Jacobs’ annus mirabilis was in 1961 — a very different time for the fields of architecture and planning and for the city of New York. Then, urban renewal threatened to remake entire cities following orthodox principles of functional segregation, and a messianic insistence on open space and modernist towers. Such projects profoundly transformed the lives of millions of city dwellers without concern for their preferences, habits and established ways of life. Thanks in large part to the efforts of Jacobs (among other activists and urban thinkers), we have not seen such large-scale urban change since — although for the organizers of this project the carte blanche given to developers and their megaprojects in New York today is not so different. Jacobs posed a great challenge to a hegemonic urbanism and was a gifted observer of the urban scene, but her urban philosophy, as it were, was reactive rather than proactive, valuing what already existed rather than envisioning alternate futures. That’s why historic preservation and the valuation of the city as it used to be have possibly been her most successful and visible legacies. This becomes complicated when such a re-evaluation leads to the gentrification and renewed private development pressures that are remaking the city in the name of all that Jacobs espoused but with questionable results.
In the context of a discussion of New York’s future, Jacobs is retooled and represented as a champion of socioeconomic diversity and citizen participation.
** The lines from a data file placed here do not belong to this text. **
First-principles data

Within HSE06-D3(BJ)//r2SCAN+rVV10, the etch step (*Si)2SiF2 + HCl(g) → (*Si)SiClF2 + *SiH (HCl breaking the Si-Si back bond; once the site has reacted with 1 F2) on Si(100)-(2×1), with one F on each dimer atom (1.18 nm² cell) (remark: r2SCAN+rVV10 missed its lab check on barriers) is found to have an activation energy from the adsorbed state of 1.84 eV, an E(TS) − E(separated reactants) of 1.65 eV, an E_a (reverse) of 2.32 eV and an overall barrier height (largest energy of any state relative to any preceding state) of 1.84 eV.
Within optB88-vdW//r2SCAN+rVV10, the reaction O-H* + Mo(PhEt)2 → O-Mo(PhEt)(PhEt·H)* (Mo(PhEt)2 = bis(ethylbenzene)molybdenum) at a full inhibitor layer of (dimethylamino)trimethylsilane (bound by SiMe3(NMe2) + H* → SiC3H9* + C2H7N; 2.7 per nm²) on amorphous Al₂O₃ with 7.2 OH/nm² (1.11 nm² cell) (remark: not checked against measurements; a spectator ligand has slipped on or left its metal; crowded by its periodic images; one patch of a glass that a learned potential made; the slab has a lower form) is found to have an activation barrier from the adsorbed state of 4.24 eV.
The reaction HCOOH → O2CH* + H* (by O-H scission, opening one of the surface's Si-O bonds) on methylated amorphous SiO₂ with 2.8 × 10¹⁴ Si-CH₃/cm² and 1.4 × 10¹⁴ OH/cm² (SiOCH model) (1.45 nm² cell) was studied in r2SCAN+rVV10 (remark: this method missed its lab check on barriers; one patch of a glass that a learned potential made; the slab may have a lower form), where its activation barrier from the adsorbed state equals 1.66 eV and its apparent barrier (transition state vs. separated reactants) equals 0.87 eV.
Within r2SCAN+rVV10, the reaction Si-H* + AsH3 → Si-AsH2* + H2 on Si0.5Ge0.5(100)-(2×1), with one H on each dimer atom (1.22 nm² cell) (remark: this method missed its lab check on barriers; one random arrangement of the alloy) is found to have an activation barrier from the adsorbed state of 2.03 eV and an apparent barrier (transition state vs. separated reactants) of 1.81 eV.
The reaction O-H* + SiMe3(NMe2) → O-SiMe3* + HNMe2 (first ligand exchange) on amorphous InGaZnO₄ with 6.9 OH/nm² (1.16 nm² cell) was studied in rev-vdW-DF2//r2SCAN+rVV10 (remark: r2SCAN+rVV10 missed its lab check on barriers; one patch of a glass that a learned potential made), where its activation energy from the adsorbed state equals 0.50 eV, its apparent activation energy (TS relative to the separated reactants) equals -0.39 eV, its reverse activation barrier measured from the adsorbed final state equals 0.92 eV and its overall reaction barrier, maximum energy rise from any state to a subsequent state, including product desorption equals 0.60 eV.
Within RPBE//r2SCAN+rVV10, the reaction MoO2Cl2 → MoO2Cl* + Cl* (dissociative adsorption) on bare Cu(100) surface (1.01 nm² cell) (remark: r2SCAN+rVV10 missed its lab check on barriers) is found to have an activation energy from the adsorbed state of 0.15 eV, an apparent activation energy (TS relative to the separated reactants) of 0.18 eV and an energy barrier of the reverse step of 0.15 eV.
Within ωB97M-V//r2SCAN+rVV10, the reaction MoO2Cl2 → MoO2Cl* + Cl* on amorphous HfO2 with 6.7 OH per nm² (1.19 nm² cell) (remark: r2SCAN+rVV10 missed its lab check on barriers; a higher saddle may lie on the way; one patch of a glass that a learned potential made; other bonds change too; the saddle may be that of another motion) is found to have an activation barrier from the adsorbed state of 0.26 eV and an apparent barrier (transition state vs. separated reactants) of -1.60 eV.
Within rev-vdW-DF2//r2SCAN+rVV10, the etch step (*N)2SiF2 + HCl(g) → (*N)SiClF2 + *NH (HCl breaking the Si-N back bond; once the site has reacted with 1 HF) on amorphous Si3N4 with 4.3 NH2 and 4.3 NH per nm² (at the Si that starts bonded to F at 1.59, F at 1.61, N at 1.73 and N at 1.75 Å, whose 1.73 Å bond breaks, 1.16 nm² cell) (remark: r2SCAN+rVV10 missed its lab check on barriers; its edge-sharing tetrahedra may be unusually reactive; one patch of a glass that a learned potential made; one site of one small amorphous model; the surface is metastable, as it has a lower form) is found to have an activation energy from the adsorbed state of 1.18 eV, an E(TS) − E(separated reactants) of 0.84 eV, an E_a (reverse) of 0.10 eV and an overall barrier height (largest energy of any state relative to any preceding state) of 1.18 eV.
Within ωB97M-V//r2SCAN+rVV10, the reaction Ru(chd)(CO)3 → RuC9H8O3* (in which its C bonds to the surface's O; Ru(chd)(CO)3 = tricarbonyl(1,3-cyclohexadiene)ruthenium) on hydroxylated m-ZrO₂(-111) slab carrying 4.5 bridging OH per nm² (1.33 nm² cell) (remark: r2SCAN+rVV10 missed its lab check on barriers) is found to have an activation barrier from the adsorbed state of 1.03 eV and an apparent barrier (transition state vs. separated reactants) of 0.11 eV.
The reaction Hacac → C5H7O2* + H* (by C-H scission; Hacac = acetylacetone (enol)) on bare Co(0001) (0.84 nm² cell) was studied in RPBE//r2SCAN+rVV10 (remark: r2SCAN+rVV10 missed its lab check on barriers), where its activation barrier from the adsorbed state equals 0.55 eV and its apparent barrier (transition state vs. separated reactants) equals 1.37 eV.
Within r2SCAN+rVV10, the ligand transfer Cl* + Al(CH3)3 → CH3* + AlCl(CH3)2, which hands CH3 to a top Zn atom (originally bonded to 4 Cl) on δ-ZnCl2(100) (1.82 nm² cell) (remark: this method missed its lab check on barriers) is found to have an activation energy from the adsorbed state of 0.39 eV, an energy of the transition state relative to the isolated reactants of -0.10 eV, a reverse activation barrier relative to an intermediate of 0.08 eV and an overall activation energy with desorption included, taken as the largest climb from any state to a later one of 0.94 eV.
Within rev-vdW-DF2//r2SCAN+rVV10, the reaction H* + H* → H2(g) (recombinative desorption) at neighbouring atoms of two dimers in one row (Si-H and C-H) on clean Si(001)-(2×1) apart from the reaction site (2.36 nm² cell) (remark: r2SCAN+rVV10 missed its lab check on barriers; a state with two lone dangling bonds may have a lower, spin-polarized form) is found to have an E_a of 2.47 eV and a reverse activation barrier measured from the adsorbed final state of 0.91 eV.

In the user-friendly exhibition, filled with videos of ordinary New Yorkers talking about how they feel about their city and peppered with slogans like “you are where you live,” “you are a part of it” or “the city is you,” Jacobs is a model for contemporary urban activism, and neighborhood groups fighting for environmental and social justice are highlighted as her living legacy.
But the question of what kind of city we should fight for is more complicated. Jacobs’ own findings have in turn become orthodoxy as her “four principles” — mixed use, frequent streets, varied buildings and concentration of people — are presented as a recipe for urbanism. Thus the exhibition walks a fine and confused line as to whose interest to champion, intimating that “bodegas” are good while Whole Foods is bad, that the diverse neighborhood of Flushing, Queens is good and the garden suburb of Forest Hills (which most people find quite pleasant and well served by public transportation) is bad. If we were to ask people what they appreciated or desired in their neighborhoods today, we might gather a whole different set of values. To appreciate the quirky charms of the bodega and its hand-painted signs is to overlook the fact that it stocks no fresh fruits or vegetables. At the same time, the High Line, a new park which was brought about by popular demand and is a triumph of adaptive reuse (yet brings green space to one of the few parts of the city that actually has plenty of it already) is touted as a great civic project.
Jacobs’ urbanism (paradoxically, while one of community activism) is also one focused on the individual, on personal choice and taste — a free-market urbanism. For better and worse, Jacobs’ is a city of individuals, of many private goods rather than an overwhelming (if invented) public one. This is reflected in the exhibition’s catalogue, a compendium of many individual takes on Jacobs and New York City. Writers, artists, scholars and designers weigh in with stories of Jacobs, of their neighborhoods, recollections, hopes and fears for the city. Many stories are local and praise small victories or bemoan change. But in the spirit of diversity, many dissenting voices warn that doing as Jacobs would do will come to no good today. As the city’s challenges evolve, the best lesson from Saint Jane is to react to the problems at hand as they really are, without a preconceived set of solutions or best practices. Short blocks without high rises can be nice, but environmental crisis, a prohibitive cost of living and a dearth of affordable housing are challenges that demand new questioning and new thinking.